The problem
In the listing below, print exactly the lines between the line holding "Li -5.959 -5.612 -7.957" and the line holding "Te -6.888 2.506 -3.598", inclusive, and no more.

^^^^^^^^^^^^^^^^

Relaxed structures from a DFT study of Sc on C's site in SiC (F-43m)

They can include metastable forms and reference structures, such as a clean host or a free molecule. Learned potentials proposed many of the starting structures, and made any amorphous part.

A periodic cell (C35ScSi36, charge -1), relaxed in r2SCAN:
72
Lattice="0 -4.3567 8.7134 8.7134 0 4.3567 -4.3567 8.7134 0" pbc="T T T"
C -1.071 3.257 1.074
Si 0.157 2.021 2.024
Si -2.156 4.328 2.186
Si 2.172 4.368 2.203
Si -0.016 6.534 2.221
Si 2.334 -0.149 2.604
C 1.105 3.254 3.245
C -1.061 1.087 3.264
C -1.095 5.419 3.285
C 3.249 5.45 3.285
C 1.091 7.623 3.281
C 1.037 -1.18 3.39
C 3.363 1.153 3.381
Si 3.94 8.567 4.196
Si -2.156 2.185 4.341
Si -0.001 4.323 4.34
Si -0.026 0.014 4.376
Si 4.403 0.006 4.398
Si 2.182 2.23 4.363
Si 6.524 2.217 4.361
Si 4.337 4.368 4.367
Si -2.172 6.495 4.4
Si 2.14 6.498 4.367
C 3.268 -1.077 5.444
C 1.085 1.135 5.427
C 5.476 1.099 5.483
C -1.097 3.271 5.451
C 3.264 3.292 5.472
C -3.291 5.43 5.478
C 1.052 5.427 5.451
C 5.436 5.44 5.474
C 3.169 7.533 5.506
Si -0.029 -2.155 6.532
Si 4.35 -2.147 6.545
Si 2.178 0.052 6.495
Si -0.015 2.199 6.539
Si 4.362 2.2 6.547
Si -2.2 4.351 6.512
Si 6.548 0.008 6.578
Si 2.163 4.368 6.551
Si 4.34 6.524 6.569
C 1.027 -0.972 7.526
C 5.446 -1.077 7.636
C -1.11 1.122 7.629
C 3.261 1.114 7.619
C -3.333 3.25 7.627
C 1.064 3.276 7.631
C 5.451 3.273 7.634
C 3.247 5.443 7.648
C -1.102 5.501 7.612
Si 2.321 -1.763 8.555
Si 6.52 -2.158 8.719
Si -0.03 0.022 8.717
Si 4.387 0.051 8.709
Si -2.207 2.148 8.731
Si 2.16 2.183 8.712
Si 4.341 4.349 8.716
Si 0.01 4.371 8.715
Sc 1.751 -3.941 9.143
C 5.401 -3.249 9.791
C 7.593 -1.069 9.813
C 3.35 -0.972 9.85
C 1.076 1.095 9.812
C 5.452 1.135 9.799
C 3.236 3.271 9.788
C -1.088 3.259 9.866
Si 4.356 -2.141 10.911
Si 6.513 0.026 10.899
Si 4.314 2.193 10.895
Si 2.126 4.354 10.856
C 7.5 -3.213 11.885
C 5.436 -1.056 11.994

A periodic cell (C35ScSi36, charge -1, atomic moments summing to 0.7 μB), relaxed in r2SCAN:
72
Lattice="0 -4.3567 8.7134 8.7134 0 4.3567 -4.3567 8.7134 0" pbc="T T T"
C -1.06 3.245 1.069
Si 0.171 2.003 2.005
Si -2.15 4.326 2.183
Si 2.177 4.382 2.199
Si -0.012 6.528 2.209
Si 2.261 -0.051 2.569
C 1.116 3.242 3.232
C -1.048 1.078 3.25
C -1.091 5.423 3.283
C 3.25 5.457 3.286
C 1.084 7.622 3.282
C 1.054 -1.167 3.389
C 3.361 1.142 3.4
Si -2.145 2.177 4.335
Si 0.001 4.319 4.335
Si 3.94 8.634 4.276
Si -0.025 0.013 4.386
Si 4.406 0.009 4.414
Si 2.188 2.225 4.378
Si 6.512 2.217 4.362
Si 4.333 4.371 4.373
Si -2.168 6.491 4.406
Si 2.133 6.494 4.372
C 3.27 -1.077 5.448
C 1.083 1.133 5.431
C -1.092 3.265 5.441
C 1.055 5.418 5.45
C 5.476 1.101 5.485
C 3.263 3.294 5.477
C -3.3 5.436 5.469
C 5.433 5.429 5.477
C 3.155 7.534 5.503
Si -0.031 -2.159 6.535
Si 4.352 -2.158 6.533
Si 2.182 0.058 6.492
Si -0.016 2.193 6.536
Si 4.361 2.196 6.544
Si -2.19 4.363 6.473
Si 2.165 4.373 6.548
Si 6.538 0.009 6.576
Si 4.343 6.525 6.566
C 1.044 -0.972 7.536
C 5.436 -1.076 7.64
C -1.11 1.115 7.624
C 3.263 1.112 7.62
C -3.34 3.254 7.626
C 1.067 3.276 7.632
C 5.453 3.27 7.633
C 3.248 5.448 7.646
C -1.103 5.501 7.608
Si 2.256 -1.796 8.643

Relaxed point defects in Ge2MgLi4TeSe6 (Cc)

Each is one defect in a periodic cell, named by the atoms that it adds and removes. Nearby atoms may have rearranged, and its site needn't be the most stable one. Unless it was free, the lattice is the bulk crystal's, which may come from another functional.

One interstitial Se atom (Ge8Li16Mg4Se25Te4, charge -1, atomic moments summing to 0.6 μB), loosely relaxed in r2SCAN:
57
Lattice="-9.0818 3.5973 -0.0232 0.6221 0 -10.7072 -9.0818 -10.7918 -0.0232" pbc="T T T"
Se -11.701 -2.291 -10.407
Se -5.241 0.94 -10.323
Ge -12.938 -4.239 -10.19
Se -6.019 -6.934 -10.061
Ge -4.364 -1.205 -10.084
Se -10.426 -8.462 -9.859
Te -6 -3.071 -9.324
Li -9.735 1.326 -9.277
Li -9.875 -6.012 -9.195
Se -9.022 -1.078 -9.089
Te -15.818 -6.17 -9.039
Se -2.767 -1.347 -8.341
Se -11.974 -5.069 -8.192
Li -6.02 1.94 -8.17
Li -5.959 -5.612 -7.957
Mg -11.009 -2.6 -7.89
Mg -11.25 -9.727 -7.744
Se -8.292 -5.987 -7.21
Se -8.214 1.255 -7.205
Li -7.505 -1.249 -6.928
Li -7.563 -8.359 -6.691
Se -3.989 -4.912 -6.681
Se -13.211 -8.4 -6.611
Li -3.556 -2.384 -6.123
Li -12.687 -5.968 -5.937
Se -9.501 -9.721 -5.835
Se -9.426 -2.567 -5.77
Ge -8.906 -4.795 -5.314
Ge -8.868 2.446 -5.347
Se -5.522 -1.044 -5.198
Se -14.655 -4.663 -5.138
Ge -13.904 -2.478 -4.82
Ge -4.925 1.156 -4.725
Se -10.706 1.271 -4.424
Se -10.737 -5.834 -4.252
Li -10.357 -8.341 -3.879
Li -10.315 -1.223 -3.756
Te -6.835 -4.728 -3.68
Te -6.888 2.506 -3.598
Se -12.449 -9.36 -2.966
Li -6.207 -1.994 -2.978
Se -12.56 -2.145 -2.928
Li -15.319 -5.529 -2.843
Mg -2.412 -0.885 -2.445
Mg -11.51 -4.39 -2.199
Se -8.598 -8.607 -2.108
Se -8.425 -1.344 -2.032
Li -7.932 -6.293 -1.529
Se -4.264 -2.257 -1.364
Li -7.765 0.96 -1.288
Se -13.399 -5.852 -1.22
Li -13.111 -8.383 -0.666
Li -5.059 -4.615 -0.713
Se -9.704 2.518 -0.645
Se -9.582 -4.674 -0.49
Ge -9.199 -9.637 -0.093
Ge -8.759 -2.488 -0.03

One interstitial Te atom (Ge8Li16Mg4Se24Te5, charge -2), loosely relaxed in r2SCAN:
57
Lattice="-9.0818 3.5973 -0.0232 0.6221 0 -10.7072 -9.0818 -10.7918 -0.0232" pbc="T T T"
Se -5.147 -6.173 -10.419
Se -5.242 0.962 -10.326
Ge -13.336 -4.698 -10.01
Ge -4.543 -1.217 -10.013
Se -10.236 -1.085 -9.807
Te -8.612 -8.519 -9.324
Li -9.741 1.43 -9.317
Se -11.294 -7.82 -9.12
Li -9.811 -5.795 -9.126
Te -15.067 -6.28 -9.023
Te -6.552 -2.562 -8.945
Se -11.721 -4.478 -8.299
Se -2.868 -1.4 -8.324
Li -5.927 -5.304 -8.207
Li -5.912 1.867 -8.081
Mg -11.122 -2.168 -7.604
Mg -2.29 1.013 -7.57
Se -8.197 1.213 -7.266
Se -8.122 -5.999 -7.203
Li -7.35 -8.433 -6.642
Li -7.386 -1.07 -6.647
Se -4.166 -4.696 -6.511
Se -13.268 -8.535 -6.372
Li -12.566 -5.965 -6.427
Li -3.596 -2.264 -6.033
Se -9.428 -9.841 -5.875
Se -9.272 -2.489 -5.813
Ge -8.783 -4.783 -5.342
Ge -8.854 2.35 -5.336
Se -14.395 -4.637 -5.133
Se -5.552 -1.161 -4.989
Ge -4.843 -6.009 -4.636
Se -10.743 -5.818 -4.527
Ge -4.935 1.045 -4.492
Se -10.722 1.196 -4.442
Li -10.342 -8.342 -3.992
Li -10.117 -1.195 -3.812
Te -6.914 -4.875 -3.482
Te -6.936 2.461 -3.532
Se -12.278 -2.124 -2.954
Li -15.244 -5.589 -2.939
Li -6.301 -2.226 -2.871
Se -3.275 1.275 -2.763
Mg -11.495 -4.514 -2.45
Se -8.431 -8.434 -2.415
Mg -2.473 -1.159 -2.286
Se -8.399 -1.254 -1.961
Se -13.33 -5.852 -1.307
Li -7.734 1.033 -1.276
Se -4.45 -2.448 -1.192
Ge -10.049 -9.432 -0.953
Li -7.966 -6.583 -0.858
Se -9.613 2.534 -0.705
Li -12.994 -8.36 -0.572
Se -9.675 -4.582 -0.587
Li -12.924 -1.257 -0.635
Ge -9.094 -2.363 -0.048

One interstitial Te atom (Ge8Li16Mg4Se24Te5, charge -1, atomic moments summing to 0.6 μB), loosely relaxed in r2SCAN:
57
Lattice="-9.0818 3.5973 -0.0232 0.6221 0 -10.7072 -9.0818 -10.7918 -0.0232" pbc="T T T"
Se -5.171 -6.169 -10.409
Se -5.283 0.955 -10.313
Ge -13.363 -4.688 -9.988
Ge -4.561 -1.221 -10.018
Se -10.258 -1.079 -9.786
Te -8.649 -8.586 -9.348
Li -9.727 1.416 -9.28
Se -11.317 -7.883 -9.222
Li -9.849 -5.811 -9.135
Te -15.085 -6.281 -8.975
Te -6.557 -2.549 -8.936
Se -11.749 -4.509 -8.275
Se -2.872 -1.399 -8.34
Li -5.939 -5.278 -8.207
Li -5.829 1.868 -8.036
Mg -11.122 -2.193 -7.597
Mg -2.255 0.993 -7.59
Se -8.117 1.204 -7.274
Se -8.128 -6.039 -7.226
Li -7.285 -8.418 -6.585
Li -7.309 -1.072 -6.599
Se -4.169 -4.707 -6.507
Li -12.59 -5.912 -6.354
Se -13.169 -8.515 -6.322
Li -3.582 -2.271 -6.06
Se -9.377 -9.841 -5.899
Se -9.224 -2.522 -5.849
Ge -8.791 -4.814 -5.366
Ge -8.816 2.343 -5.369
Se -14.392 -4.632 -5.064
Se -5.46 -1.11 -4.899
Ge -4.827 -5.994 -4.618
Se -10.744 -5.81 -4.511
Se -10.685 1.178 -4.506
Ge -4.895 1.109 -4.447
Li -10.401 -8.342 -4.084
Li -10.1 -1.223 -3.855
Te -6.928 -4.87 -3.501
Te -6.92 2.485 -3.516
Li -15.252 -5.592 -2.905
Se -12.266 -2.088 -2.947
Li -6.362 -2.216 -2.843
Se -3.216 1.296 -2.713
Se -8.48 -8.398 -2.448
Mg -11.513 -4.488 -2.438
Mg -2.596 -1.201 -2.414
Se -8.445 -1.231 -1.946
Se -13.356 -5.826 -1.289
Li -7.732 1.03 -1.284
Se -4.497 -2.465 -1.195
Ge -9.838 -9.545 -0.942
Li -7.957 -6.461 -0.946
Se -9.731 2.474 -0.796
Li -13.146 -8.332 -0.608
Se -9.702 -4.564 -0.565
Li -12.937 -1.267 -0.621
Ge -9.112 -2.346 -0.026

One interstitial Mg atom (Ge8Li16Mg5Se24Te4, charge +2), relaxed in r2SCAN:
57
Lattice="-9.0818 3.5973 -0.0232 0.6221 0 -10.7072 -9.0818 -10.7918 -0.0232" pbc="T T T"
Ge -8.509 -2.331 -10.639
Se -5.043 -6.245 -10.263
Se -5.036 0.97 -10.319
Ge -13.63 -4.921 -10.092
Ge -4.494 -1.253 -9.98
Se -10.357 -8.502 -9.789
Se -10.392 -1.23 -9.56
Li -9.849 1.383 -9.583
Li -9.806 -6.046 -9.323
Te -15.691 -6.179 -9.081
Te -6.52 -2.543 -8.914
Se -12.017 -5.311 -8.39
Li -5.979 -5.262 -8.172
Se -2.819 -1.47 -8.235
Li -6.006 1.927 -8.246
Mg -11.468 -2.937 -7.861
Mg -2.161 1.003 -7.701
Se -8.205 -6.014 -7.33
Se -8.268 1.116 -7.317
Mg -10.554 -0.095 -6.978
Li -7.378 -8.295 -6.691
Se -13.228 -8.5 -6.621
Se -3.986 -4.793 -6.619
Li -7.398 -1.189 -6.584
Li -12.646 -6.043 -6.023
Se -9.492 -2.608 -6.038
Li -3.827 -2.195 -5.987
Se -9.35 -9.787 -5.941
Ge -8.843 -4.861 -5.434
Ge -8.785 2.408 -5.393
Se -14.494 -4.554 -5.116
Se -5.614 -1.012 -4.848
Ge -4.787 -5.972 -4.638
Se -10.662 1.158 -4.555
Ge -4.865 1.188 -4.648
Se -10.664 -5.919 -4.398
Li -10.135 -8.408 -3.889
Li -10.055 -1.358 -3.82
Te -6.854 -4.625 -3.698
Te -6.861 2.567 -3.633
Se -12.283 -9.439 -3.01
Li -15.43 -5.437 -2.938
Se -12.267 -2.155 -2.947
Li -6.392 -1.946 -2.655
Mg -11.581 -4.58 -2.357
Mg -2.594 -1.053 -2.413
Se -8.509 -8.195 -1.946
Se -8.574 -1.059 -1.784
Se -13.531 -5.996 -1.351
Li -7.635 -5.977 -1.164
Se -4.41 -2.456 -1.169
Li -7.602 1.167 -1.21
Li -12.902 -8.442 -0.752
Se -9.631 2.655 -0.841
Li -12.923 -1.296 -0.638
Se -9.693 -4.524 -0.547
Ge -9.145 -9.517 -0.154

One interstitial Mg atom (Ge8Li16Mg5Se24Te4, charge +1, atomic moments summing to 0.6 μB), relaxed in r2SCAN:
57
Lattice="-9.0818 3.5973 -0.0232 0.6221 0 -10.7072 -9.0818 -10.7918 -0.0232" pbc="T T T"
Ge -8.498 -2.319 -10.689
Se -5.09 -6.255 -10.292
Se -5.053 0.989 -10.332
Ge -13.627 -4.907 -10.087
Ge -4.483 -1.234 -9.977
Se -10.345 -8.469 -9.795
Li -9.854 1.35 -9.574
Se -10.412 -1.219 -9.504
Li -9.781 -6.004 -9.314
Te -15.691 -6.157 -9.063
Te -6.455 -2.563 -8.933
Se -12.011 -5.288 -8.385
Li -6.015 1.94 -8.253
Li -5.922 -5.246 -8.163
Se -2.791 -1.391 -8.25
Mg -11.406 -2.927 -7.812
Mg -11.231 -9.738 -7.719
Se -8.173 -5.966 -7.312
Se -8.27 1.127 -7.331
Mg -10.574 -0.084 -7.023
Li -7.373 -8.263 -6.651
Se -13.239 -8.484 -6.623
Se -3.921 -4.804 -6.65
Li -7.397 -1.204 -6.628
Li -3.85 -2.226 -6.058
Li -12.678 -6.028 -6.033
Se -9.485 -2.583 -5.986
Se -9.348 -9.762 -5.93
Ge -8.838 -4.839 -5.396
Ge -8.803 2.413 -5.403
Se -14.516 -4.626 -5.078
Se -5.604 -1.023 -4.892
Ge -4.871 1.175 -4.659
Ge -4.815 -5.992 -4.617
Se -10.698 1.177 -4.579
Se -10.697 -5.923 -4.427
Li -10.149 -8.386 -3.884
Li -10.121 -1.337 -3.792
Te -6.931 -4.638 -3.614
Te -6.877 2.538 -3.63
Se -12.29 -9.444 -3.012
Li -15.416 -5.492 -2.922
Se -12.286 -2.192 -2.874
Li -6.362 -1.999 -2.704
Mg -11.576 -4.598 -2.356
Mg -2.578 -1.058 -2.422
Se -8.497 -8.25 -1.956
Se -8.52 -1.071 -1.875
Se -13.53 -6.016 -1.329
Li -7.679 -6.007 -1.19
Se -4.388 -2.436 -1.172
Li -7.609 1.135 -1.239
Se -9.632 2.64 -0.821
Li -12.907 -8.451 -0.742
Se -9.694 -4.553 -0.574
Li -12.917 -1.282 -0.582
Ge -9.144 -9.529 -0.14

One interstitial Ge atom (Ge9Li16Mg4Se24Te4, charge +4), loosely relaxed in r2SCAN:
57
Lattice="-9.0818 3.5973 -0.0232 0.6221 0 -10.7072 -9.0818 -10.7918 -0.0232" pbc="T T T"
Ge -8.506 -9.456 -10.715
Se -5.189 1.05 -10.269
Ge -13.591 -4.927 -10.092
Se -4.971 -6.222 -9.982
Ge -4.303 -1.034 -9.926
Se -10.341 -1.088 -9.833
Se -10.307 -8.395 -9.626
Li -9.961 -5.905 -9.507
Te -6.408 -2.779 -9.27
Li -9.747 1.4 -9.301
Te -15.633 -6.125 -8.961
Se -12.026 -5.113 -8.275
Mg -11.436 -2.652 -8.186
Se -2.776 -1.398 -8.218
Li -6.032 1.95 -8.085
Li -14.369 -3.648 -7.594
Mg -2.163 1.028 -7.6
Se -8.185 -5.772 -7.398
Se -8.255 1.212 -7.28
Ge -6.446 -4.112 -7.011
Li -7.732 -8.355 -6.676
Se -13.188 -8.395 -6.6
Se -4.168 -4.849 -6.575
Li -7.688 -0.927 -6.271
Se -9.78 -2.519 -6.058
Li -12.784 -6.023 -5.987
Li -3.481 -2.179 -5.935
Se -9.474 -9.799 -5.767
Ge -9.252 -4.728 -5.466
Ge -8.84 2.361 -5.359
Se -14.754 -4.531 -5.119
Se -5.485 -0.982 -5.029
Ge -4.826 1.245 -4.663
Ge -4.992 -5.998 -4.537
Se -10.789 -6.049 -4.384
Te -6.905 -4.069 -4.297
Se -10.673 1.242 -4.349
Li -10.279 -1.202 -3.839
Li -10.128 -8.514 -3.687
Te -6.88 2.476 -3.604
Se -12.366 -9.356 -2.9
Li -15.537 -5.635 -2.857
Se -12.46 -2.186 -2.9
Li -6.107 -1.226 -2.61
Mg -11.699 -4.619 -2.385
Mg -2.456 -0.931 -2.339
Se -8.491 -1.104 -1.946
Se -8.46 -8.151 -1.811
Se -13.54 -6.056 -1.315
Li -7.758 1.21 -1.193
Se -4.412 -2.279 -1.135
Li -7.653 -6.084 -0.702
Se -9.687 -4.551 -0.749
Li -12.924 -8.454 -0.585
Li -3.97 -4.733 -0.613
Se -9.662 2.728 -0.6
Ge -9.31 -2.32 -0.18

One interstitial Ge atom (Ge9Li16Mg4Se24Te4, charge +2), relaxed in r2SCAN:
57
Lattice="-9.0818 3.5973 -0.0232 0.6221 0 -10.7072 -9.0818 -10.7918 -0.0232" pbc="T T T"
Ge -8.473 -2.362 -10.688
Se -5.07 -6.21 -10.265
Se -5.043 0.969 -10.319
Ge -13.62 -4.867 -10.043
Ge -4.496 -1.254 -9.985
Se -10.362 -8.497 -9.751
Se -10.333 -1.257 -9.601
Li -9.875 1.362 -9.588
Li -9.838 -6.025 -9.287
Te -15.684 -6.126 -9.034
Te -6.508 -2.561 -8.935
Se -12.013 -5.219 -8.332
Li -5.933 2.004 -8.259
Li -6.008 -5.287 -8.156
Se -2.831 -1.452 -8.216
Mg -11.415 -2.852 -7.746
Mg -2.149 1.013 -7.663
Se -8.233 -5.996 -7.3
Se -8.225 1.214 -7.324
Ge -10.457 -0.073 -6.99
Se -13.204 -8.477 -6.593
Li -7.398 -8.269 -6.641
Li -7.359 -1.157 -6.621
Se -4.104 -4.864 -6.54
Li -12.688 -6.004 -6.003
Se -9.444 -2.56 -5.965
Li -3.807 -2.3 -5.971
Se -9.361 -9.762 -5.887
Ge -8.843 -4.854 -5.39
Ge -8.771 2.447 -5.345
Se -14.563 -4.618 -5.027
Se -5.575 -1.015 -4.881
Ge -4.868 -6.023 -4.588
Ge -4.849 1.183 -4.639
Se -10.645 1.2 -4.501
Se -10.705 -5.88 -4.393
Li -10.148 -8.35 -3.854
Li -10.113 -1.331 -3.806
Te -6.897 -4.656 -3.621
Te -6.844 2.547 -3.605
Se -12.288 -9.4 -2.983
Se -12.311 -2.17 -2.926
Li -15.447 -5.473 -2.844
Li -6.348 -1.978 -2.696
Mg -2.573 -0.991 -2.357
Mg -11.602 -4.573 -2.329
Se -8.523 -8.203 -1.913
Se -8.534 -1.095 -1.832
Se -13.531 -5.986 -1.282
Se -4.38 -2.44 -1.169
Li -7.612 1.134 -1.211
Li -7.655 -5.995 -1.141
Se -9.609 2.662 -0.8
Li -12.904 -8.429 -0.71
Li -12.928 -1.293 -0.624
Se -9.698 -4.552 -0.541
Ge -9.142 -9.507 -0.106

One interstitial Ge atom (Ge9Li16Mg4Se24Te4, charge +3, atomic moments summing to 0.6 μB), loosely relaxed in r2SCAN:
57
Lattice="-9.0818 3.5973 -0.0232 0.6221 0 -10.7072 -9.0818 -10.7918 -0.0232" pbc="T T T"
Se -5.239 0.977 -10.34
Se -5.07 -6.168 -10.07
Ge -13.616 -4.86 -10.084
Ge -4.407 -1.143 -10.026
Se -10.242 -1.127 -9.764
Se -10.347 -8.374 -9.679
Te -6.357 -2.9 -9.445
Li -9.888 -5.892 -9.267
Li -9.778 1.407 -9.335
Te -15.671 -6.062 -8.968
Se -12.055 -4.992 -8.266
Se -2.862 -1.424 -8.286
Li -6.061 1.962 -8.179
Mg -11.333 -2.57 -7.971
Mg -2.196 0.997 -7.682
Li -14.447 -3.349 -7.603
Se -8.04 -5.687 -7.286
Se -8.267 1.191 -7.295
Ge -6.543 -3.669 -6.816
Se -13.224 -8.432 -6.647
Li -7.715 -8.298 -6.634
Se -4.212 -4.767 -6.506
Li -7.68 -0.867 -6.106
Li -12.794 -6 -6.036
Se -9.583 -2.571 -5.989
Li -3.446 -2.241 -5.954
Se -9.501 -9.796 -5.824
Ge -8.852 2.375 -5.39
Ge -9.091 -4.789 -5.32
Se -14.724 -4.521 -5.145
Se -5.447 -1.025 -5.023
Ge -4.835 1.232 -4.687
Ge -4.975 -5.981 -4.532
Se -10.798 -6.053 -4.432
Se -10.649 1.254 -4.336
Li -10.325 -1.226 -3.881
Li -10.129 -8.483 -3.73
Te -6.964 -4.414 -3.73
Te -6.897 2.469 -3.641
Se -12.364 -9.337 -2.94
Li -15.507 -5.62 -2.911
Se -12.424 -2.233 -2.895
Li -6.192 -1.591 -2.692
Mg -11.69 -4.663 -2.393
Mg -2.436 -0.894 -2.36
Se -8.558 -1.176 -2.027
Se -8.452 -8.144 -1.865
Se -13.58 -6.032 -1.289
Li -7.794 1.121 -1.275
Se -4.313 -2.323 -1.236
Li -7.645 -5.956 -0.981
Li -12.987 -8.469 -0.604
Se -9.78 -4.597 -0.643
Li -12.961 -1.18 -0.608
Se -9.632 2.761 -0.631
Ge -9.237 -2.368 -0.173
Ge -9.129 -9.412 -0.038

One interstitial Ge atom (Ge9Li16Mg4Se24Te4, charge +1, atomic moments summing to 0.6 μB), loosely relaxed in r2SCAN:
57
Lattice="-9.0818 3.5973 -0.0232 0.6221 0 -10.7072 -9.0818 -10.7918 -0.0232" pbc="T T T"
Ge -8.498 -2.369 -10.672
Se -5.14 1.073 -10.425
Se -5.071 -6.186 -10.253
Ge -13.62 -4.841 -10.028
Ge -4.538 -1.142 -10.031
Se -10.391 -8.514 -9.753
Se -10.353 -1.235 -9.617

^^^^^^^^^^^^^^^^

Solution below
Li -5.959 -5.612 -7.957
Mg -11.009 -2.6 -7.89
Mg -11.25 -9.727 -7.744
Se -8.292 -5.987 -7.21
Se -8.214 1.255 -7.205
Li -7.505 -1.249 -6.928
Li -7.563 -8.359 -6.691
Se -3.989 -4.912 -6.681
Se -13.211 -8.4 -6.611
Li -3.556 -2.384 -6.123
Li -12.687 -5.968 -5.937
Se -9.501 -9.721 -5.835
Se -9.426 -2.567 -5.77
Ge -8.906 -4.795 -5.314
Ge -8.868 2.446 -5.347
Se -5.522 -1.044 -5.198
Se -14.655 -4.663 -5.138
Ge -13.904 -2.478 -4.82
Ge -4.925 1.156 -4.725
Se -10.706 1.271 -4.424
Se -10.737 -5.834 -4.252
Li -10.357 -8.341 -3.879
Li -10.315 -1.223 -3.756
Te -6.835 -4.728 -3.68
Te -6.888 2.506 -3.598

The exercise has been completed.